Search code examples
sqlstringoracle-databaseregex-group

Regular Expression Help: Extracting Fields


In Oracle, I have a database CLOB field I need to extract data from.

The specification looks like:

[<br /><b>A:</b><br />Text A which does not contain HTML[<br />]]
[<br /><b>B:</b><br />Text B which does not contain HTML[<br />]]
[<br /><b>C:</b><br />Text C which does not contain HTML[<br />]]
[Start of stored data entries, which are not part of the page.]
Simulation summary

## Ba2 Cr1 Nb1 O6 in Fm-3m, No. 225
r2SCAN+U shifted to the HSE06 gap results
long-wavelength refractive index: 2.22
high-frequency dielectric constant ε∞: 4.93
real part of the complex refractive index at 589 nm: 2.29
Vd: 23
direct absorption edge (α = 1 μm⁻¹): 4.41 eV
calculated absorption onset relative to the band gap: 0.90 eV

## O6 Sc1 Sr2 Ta1 in C2/m, No. 12
r2SCAN shifted to the HSE06 gap results
long-wavelength refractive index: 2.00
high-frequency dielectric constant ε∞: 4.01
real part of the complex refractive index at 589 nm: 2.04
Δn(λ → ∞): 0.015
Δn(589 nm): 0.016
Vd: 36

## Na3YbCl6 in R3
r2SCAN+rVV10 shifted to the HSE06 gap results
long-wavelength refractive index: 1.60
high-frequency dielectric constant ε∞: 2.55
real part of the complex refractive index at 589 nm: 1.62
Δn(λ → ∞): 0.007
Δn(589 nm): 0.010
Vd: 34

## Bi4 Br2 O9 Po2 in P4mm, No. 99
r2SCAN+rVV10 shifted to the HSE06 gap results
long-wavelength refractive index: 2.41
high-frequency dielectric constant ε∞: 5.82
real part of the complex refractive index at 589 nm: 2.52
Δn(λ → ∞): 0.134
Δn(589 nm): 0.151
Vd: 18

## In1 K2 Na1 Sb2 in Cmce, No. 64
r2SCAN+rVV10 shifted to the HSE06 gap results
long-wavelength refractive index: 2.92
high-frequency dielectric constant ε∞: 8.51
real part of the complex refractive index at 589 nm: 3.85
Δn(λ → ∞): 0.208
Δn(589 nm): 0.491
direct absorption edge (α = 1 μm⁻¹): 1.40 eV

## sphene (CaTiSiO5) in C2/c, No. 15
r2SCAN shifted to the HSE06 gap results
long-wavelength refractive index: 1.94
high-frequency dielectric constant ε∞: 3.77
real part of the complex refractive index at 589 nm: 1.99
Δn(λ → ∞): 0.157
Δn(589 nm): 0.181
Vd: 27
experiment: refractive index 2.1 (titanite, at 589 nm, greatest principal value); CaTiSiO5 (sphene): size of the birefringence 0.134 (at 589 nm)

## Cl6 Na2 Tb1 Tl1 in R3, No. 146
r2SCAN+rVV10 shifted to the HSE06 gap results
long-wavelength refractive index: 1.75
high-frequency dielectric constant ε∞: 3.07
real part of the complex refractive index at 589 nm: 1.79
Δn(λ → ∞): 0.014
Δn(589 nm): 0.014
Vd: 32

## F6 Ra1 Rh1 in R-3m, No. 166
r2SCAN shifted to the HSE06 gap results
long-wavelength refractive index: 1.71
high-frequency dielectric constant ε∞: 2.92
real part of the complex refractive index at 589 nm: 1.80
Δn(λ → ∞): 0.068
Δn(589 nm): 0.090
direct absorption edge (α = 1 μm⁻¹): 2.31 eV

## Ba3PuRe2N8 in P-3m1
r2SCAN shifted to the HSE06 gap results
long-wavelength refractive index: 2.62
high-frequency dielectric constant ε∞: 6.84
real part of the complex refractive index at 589 nm: 2.93
Δn(λ → ∞): 0.131
Δn(589 nm): 0.145
direct absorption edge (α = 1 μm⁻¹): 2.17 eV

## MnP4 in Cc
r2SCAN shifted to the HSE06 gap results
long-wavelength refractive index: 3.68
high-frequency dielectric constant ε∞: 13.6
real part of the complex refractive index at 589 nm: 4.31
Δn(λ → ∞): 0.112
Δn(589 nm): 0.373
direct absorption edge (α = 1 μm⁻¹): 1.95 eV

## Ce3 Cu1 Ge1 S7 in P63, No. 173
r2SCAN shifted to the HSE06 gap results
long-wavelength refractive index: 2.40
high-frequency dielectric constant ε∞: 5.78
real part of the complex refractive index at 589 nm: 2.50
Δn(λ → ∞): 0.055
Δn(589 nm): 0.057
Vd: 17

## Fr4 Hg1 P2 in R-3m, No. 166
r2SCAN+rVV10 shifted to the HSE06 gap results
long-wavelength refractive index: 2.43
high-frequency dielectric constant ε∞: 5.90
real part of the complex refractive index at 589 nm: 3.16
Δn(λ → ∞): 0.361
Δn(589 nm): 0.417
direct absorption edge (α = 1 μm⁻¹): 2.05 eV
First-principles data

PtSnBr4Cl2 (P1); rev-vdW-DF2; theoretical density 4.98 g/cm3
alpha-hafnium nitride bromide; DFT-PBE; V/N 24.2 Å3/atom; vs measured: volume = 21.12 Å³/atom (diffraction)
SrSmAl8 (C2/m, monoclinic); DFT-r2SCAN; V/N 21.1 Å3/atom
V<sub>5</sub>Ga<sub>3</sub> (I4/mcm); DFT-r2SCAN; theoretical density 6.82 g/cm3; cohesive energy per atom 4.27 eV/atom; density of states at the Fermi level 0.22 per eV per atom
wolframite-type gallium tantalate; a fit to the RPA's screening (on r²SCAN's bands); inverse range of the dielectric screening 1.48 Å⁻¹
NaSr<sub>2</sub>TcH<sub>6</sub> (Fm-3m); DFT-r2SCAN; computed lowest direct bandgap 1.90 eV
BaMg<sub>3</sub>SiN<sub>4</sub> (P-1); DFT-HSE06; computed band gap 3.16 eV; vs measured: band gap = 4.0 eV (approximate)
Mn<sub>6</sub>OsGe (Fm-3m); DFT-r2SCAN; V/N 13.9 Å3/atom
BaMg2P2 (I4/mmm); LAK; theoretical density 3.39 g/cm3; energy relative to competing phases 36 meV per atom
potassium chlorate (KClO<sub>3</sub>) (P6<sub>3</sub>mc); DFT-PBE; ΔE<sub>f</sub> -0.70 eV/atom; vs measured: KClO3 (P21/m): formation enthalpy = -397.73 kJ/mol (298.15 K)
alpha-tin selenide; DFT-PBE; magnetic moment 0.00 μB/atom
Mn<sub>2</sub>VO<sub>4</sub> (C2/c); DFT-r2SCAN (remark: the magnetic order is undecided); maximum local magnetic moment 3.92 μ_B; saturation magnetisation μ_0M_s 0.00 T; energy change from FM to the most stable non-FM ordering -46 meV per magnetic atom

Calculated properties

O12Ru2Y5 in C2/m, #12, Fe dopant on a Ru site (FeRu), 1 in every 4 substituted | mBEEF (remark: doubtful: it includes the strain energy of another functional's geometry) | energy of substitution -0.55 eV
Al7As4GaSb4 in R3m, #160, neutral antisite Al on the As sublattice (AlAs) (site 4 of 4), 48 atoms/cell | HSE06 (remark: doubtful: the moment doesn't fit the electron count, so bands are partly filled on this k-mesh) | calculated largest gap near E_F 0.520 eV | calculated energy separation between the highest filled and lowest empty states 0.000 eV | net spin magnetisation per cell 1 Bohr magnetons | largest atomic spin magnetic moment 0.089 Bohr magnetons
Al2Au3 in Pnma, #62, Ag dopant on an Au site (AgAu) (next to 6 Al and 4 Au), 1 in every 24 substituted | BEEF-vdW | density of electronic states g(E) within roughly 0.4 eV on either side of the Fermi level 0.244 states/eV per atom
AlFe2Pt3(010) surface in Cmmm, #65, 5.8-Å-thick slab | HSE06 | WF 4.74 eV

Any of the three may be missing or in any order. There is not always a newlines separating the fields, and the fields can contain newlines.

I need:

  1. To be able to recognize if the field is in the right format: I think I'm ok as long as I check that the field starts with <br /><b>, but a better regex would be awesome.
  2. To be able to extract A, B, and/or C sans the "header".

Examples:

field Valid A B C
<br /><b>A:</b><br />Foo<br /> <br /><b>B:</b><br />Bar<br /> <br /><b>C:</b><br />Baz<br /> Yes Foo Bar Baz
<br /><b>A:</b><br />Foo Yes Foo
<br /><b>B:</b><br />Bar<br /> Yes Bar
<br /><b>A:</b><br />Foo <br /><b>B:</b><br />Bar<br /> Yes Foo Bar
<br /><b>A:</b><br />Foo<br /> <br /><b>C:</b><br />Baz<br /> Yes Foo Baz

Are there any regex gurus who might be able to tell me if/how I could extract A, B, and/or C?

Thanks!

Edit: I've added a SQLFiddle at http://sqlfiddle.com/#!4/9aae2/14/0


Solution

  • I asked some friends on Facebook as well.

    The expression that did what I wanted most -- just to return the values of A, B, and C -- was:

    (.*<b>[ABC]:<.b>)(<br .>)?([^<]*)

    using the parameters

    • 1 (start with the beginning of the string)
    • 1 (capture the first occurrence of the pattern in the string)
    • NULL (no special flags)
    • 3 (return the 3rd sub-expression, i.e. the ([^<]*)

    See SQL Fiddle here.

    Thank you to pandachelion and spinjector for helping, and my friend Todd Zimnoch for the regexp (and parameters) that did what I wanted most.